Frankenstein at Theatr Clwyd (Selladoor Productions | Matthew Townshend Productions | Belgrade Theatre Coventry | Perth Theatre at Horsecross Arts) By Richard Evans

 out of 5 stars (5 / 5)

Prometheus reborn.

This is an ambitious premise.  Take a story that has passed into classic status, that has been reworked countless times in serious and spoof form, that has universal recognition and that has spawned endless clones and then strip it back to its original story line and portray it through the eyes of its creator.  Would it work?  Can it fulfil that lofty aim?

I have to say I thoroughly enjoyed this production at Theatr Clwyd.  I heard it said that it was a verbose script with a lot of shouting and that the lead playing Mary Shelley was too in your face, but to me this was absorbing, thought provoking theatre that retold the story and yet picked out the social context admirably. 

At times it is not comfortable viewing, it was intended as a horror story and developed a threatening, suspense filled atmosphere without attempting to shock for the sake of it.  The set and lighting was highly effective, with an almost black and white backdrop yet with a clever use of height that allowed you to see the story and then see the thought process of the author side by side. 

It was this use of the author that allowed the social context and Promethean nature of the story to breathe.  Especially during the second act, you saw her dictating the nature of the story to drive home the point that she wanted to make.  In that sense the play was as much about her as it was Frankenstein and his monster.  She was a remarkable author.  She was an 18 year old recently married woman who had suffered considerable personal tragedy when this was written.  She was actively involved in events that fermented the social revolution that was taking place in the early 19th Century and the play reflects that clamour for change.  She then became the fulfilment of some of her mother, Mary Wollstonecraft’s desires when as an independent, self-supporting woman, developed her own career while supporting other members of her family. 

She developed themes of throwing off traditional rule and transforming society through scientific revolution, yet knowing that unfettered scientific investigation can take things too far.  The book served as an illustration of the conflict between a traditional way of life, the challenge of science and the interdependence of different branches of knowledge, such that Science without Religion is ignorant.  Religion without Science is blind.   

Most strikingly to me though was Shelley’s  insistence that what people need is love, compassion and some companionship and if you deny people these basic needs you are playing with fire. 

It is the stated intention of the playwright, Rona Munro to draw us back to the life of Mary Shelley, and she accomplishes this really well.  Mary is played with huge emotion by Eilidh Loan yet this portrayal does not compromise the telling of Frankenstein’s story.  This is told faithfully and the two male leads, Frankenstein (Ben Castle Gibb on his professional debut) and the monster (Michael Morland) bring out the optimism, despair and tragedy of this striking story pointedly.

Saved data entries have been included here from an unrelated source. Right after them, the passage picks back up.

Estimates for ideal, clean interfaces

Compound	Theory	Remark	Work of separation [J/m²]
MnIr(112) on a TmMg(100) substrate	ML-r2SCAN+rVV10	-	3.57
InGaP2(100) [zincblende (110)] on a Bi2Al4O9(100) substrate	ML-r2SCAN+rVV10	-	0.79
MgAg(111) on a ZrRh3(111) substrate	ML-r2SCAN+rVV10	-	2.9
TiAl3(112) on a NdMg2(111) substrate	ML-r2SCAN+rVV10	-	2.21
YPO4(100) covered by Fe(110)	ML-r2SCAN+rVV10	this method failed a lab check: a work of adhesion's change between two substrates	1
Pm-3m VTc(100) on I-42d AgAlSe2(101)	ML-r2SCAN+rVV10	this method failed a lab check: work of separation	2.5
P63/mmc AuSn(10-10) on P4/mmm FePt(101)	ML-r2SCAN+rVV10	-	2.21
α-W(111) on a LaPt2(100) substrate	ML-r2SCAN+rVV10	-	3.51
WC(10-10) on a NaBr(100) substrate	ML-r2SCAN+rVV10	this method failed a lab check: work of separation	0.33
Mo3Te4(01-12) on a Sr3SiO(100) substrate	ML-r2SCAN+rVV10	this method failed a lab check: work of separation	1.23
NdSb(100) on a TlBiTe2(10-14) substrate	ML-r2SCAN+rVV10	this method failed a lab check: work of separation	0.92
Nb3Si2(110) on a Pd2Si(10-10) substrate	ML-r2SCAN+rVV10	-	3.98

Machine-learning estimates, not calculations

o-HfO2 in Pca21, substitutional Al impurity at the Hf site adjacent to a Mn interstitial defect by estimated DFT-HSE06 (remark: shallow levels aren't counted) -> (4+/3+) level relative to the valence band maximum 0.93 eV
wurtzite GaN in P63mc, Cd on Ga's site next to interstitial Cu by estimated DFT-HSE06 (remark: shallow levels aren't counted) -> (+/0) level's depth below the conduction band minimum 2.05 eV
α-Al2O3 in R-3c, As on Al's site next to Cd on Al's site by estimated DFT-HSE06 -> pairing energy (positive means attraction) for neutral defects 3.41 eV
4H-SiC, substitutional As impurity at the Si site adjacent to interstitial Si by ML-estimated DFT-HSE06 -> pairing energy (positive means attraction) for E_F at the VBM -1.23 eV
Estimated by a model fitted to DFT

ML-estimated r²SCAN+rVV10 predicts that a WB₂(0001)/Ir₂P(100) stack has a work of separation W_sep of 6.81 J/m^2. ML-estimated r²SCAN+rVV10 gives an Au(111)/Ni₃Sn₄(001) stack a work of separation W_sep of 2.1 J/m^2. ML-estimated r²SCAN+rVV10 predicts that Fm-3m TiN(100) on Pmn21 Cu2MgSiS4(010) (remark: this method failed a lab check: work of separation) has a work of separation W_sep of 0.66 J/m^2. ML-estimated r²SCAN+rVV10 predicts that a Tl(0001)/KErS₂(10-14) stack (remark: this method failed a lab check: work of separation) has a work of separation W_sep of 0.53 J/m^2. ML-estimated r²SCAN+rVV10 gives Pmmn Cu3Al(021) on P-3m1 TiSe2(0001) a work of separation W_sep of 0.96 J/m^2. ML-estimated r²SCAN+rVV10 predicts that a Li₃P(10-10)/LiCoO₂(10-14) stack has a work of separation W_sep of 0.82 J/m^2. ML-estimated r²SCAN+rVV10 predicts that a Ti₂GaN(10-11)/MgB₂(10-11) stack has a work of separation W_sep of 2.85 J/m^2. ML-estimated r²SCAN+rVV10 gives a TiC(100)/Ba₂Nb₅O₉(001) stack a work of separation W_sep of 2.52 J/m^2. ML-estimated r²SCAN+rVV10 gives P21/c As2S3(010) on P63/mmc Li3As(0001) a work of separation W_sep of 0.57 J/m^2. ML-estimated r²SCAN+rVV10 predicts that a GaS(0001)/SrCaSi(001) stack has a work of separation W_sep of 0.79 J/m^2. ML-estimated r²SCAN+rVV10 predicts that a hexagonal CdSe(11-20)/SrWO₄(101) stack has a work of separation W_sep of 0.46 J/m^2. ML-estimated r²SCAN+rVV10 predicts that V(110) on KCl(110) (remark: this method failed a lab check: a work of adhesion's change between two substrates) has a work of separation W_sep of 0.61 J/m^2. ML-estimated r²SCAN+rVV10 predicts that an AuSn(10-11)/KHgF₃(100) stack (remark: this method failed a lab check: work of separation) has a work of separation W_sep of 1.9 J/m^2. ML-estimated r²SCAN+rVV10 gives an As(0001)/MnPt(110) stack a work of separation W_sep of 1.64 J/m^2. ML-estimated r²SCAN+rVV10 gives a tetragonal YSi₂(103)/Sr₃Ti₂O₇(001) stack (remark: this method failed a lab check: work of separation) a work of separation W_sep of 0.89 J/m^2. ML-estimated r²SCAN+rVV10 predicts that a Ta₂Ni(211)/FePt(001) stack has a work of separation W_sep of 5.98 J/m^2.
Rough figures, taken from calculations and perturbed at random

A V_Al vacancy in θ-Al2O3 was studied in approximate HSE06, where its location of ε(0/-1) above the valence band edge equals 1.57 eV.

Estimated by a model fitted to DFT

formula, method, remark, ideal work of separation [J m⁻²]
LaMg (100) on ScB2 (10-11), estimated r2SCAN+rVV10, -, 2.1
Fm-3m NdSb(100) on P6/mmm La10Si8O3(10-10), estimated r2SCAN+rVV10, -, 1.2
Al (111) on Sn (110), estimated r2SCAN+rVV10, -, 1.3
Im-3m Ta(100) on I-42m NiSi3P4(100), estimated r2SCAN+rVV10, this method failed a lab check: work of separation, 4.1
Fm-3m Rh2P(111) on I4/mmm In(101), estimated r2SCAN+rVV10, -, 2.2
SnO (001) on LaOF (100), estimated r2SCAN+rVV10, -, 0.4
VNi3 (112) on FeRh (110), estimated r2SCAN+rVV10, -, 4.6
BaSrTi2O6 (110) [perovskite (100)] on CuScO2 (11-20), estimated r2SCAN+rVV10, -, 1.6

Estimates for ideal, clean interfaces

According to ML-estimated r²SCAN+rVV10, a film of hexagonal BeO(0001)A on wolframite InNbO₄(010) has a work of separation of 1.9 J/m².
According to ML-estimated r²SCAN+rVV10, a film of CsCl-type TbZn(110) on orthorhombic Ni₂Ge(100) has a work of separation of 2.8 J/m².
According to ML-estimated r²SCAN+rVV10, a film of cubic CoGa(110) on monoclinic Ni₃Sn₄(100) has a work of separation of 2.8 J/m².
According to ML-estimated r²SCAN+rVV10, a film of body-centered tetragonal In(110) on tetragonal Ti₅Te₄(110) has a work of separation of 0.7 J/m².
At the ML-estimated r²SCAN+rVV10 level, a film of tetragonal Ta₃B₂(111) on hexagonal VP(10-10) shows a work of separation of 3.6 J/m².
According to ML-estimated r²SCAN+rVV10, a film of cubic RuAl(100) on cubic InSb(110) (remark: this method failed a lab check: work of separation) has a work of separation of 3.1 J/m².
According to ML-estimated r²SCAN+rVV10, I4/mcm Pt3Ge(211) on P63/m Nb3S4(10-10) has a work of separation of 2.2 J/m².
At the ML-estimated r²SCAN+rVV10 level, a film of cubic SrTl(110) on ilmenite-type CaSnO₃(10-14) (remark: this method failed a lab check: work of separation) shows a work of separation of 1.3 J/m².
At the ML-estimated r²SCAN+rVV10 level, a film of monoclinic MoO₂(100) on tetragonal ZrH₂(112) shows a work of separation of 2.5 J/m².
According to ML-estimated r²SCAN+rVV10, a film of δ-NbN(100) on orthorhombic ScSi(010) has a work of separation of 1.8 J/m².
According to ML-estimated r²SCAN+rVV10, a film of tetragonal ZrSiS(001) on orthorhombic VB(111) has a work of separation of 1.5 J/m².
According to ML-estimated r²SCAN+rVV10, a film of β-YSF(10-10) on rhombohedral KHoS₂(10-14) has a work of separation of 0.5 J/m².
According to ML-estimated r²SCAN+rVV10, Zn(0001) on TiC(001) (rock salt structure) (remark: this method has passed no lab check, and failed one on pairs that react) has a work of separation of 1.8 J/m².
At the ML-estimated r²SCAN+rVV10 level, P63/mmc Ta4AlC3(0001) on Fd-3m HfW2(110) shows a work of separation of 4.9 J/m².
At the ML-estimated r²SCAN+rVV10 level, CoAl(110) on top of MgB-terminated MgB₂(10−14) (remark: this method has passed no lab check, and failed one on pairs that react) shows a work of separation of 2.6 J/m².
At the ML-estimated r²SCAN+rVV10 level, P-3m1 TiSe2(0001) on Cmcm InPO4(112) (remark: this method failed a lab check: work of separation) shows a work of separation of 0.2 J/m².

Estimated by a model fitted to DFT

| crystal | space group | system | method | remark | result |
|---|---|---|---|---|---|
| 4H-SiC | - | F interstitial defect next to a C vacancy | ML-estimated hybrid DFT (HSE06) | - | Eb for neutral defects (isolated defects minus complex) 4.31 eV |
| wurtzite GaN | P63mc | interstitial F next to interstitial N | surrogate hybrid DFT (HSE06) | shallow levels aren't counted | E(+2/+1) - E_VBM 0.94 eV |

To me this is a carefully crafted, multi-layered and thought provoking piece of theatre.  It is intense and at times bleak.  There is also much pathos that reflects on today’s society.  The chief desire of the monster is to be loved, appreciated and understood. When he fails to find those qualities directed towards him, his nature is transformed to match his hideous appearance.  Therein lies a paradigm that speaks volumes to our society. So often we fail to appreciate those amongst us who we describe as ‘other’ and Shelley comments, neglect ‘others’ at our peril.  It is no wonder that this story has been retold so many times and it is great to see a production that remains modern yet takes us back to Shelley’s original ideas.

Go and see Frankenstein and prepare to be surprised.  Even shocked!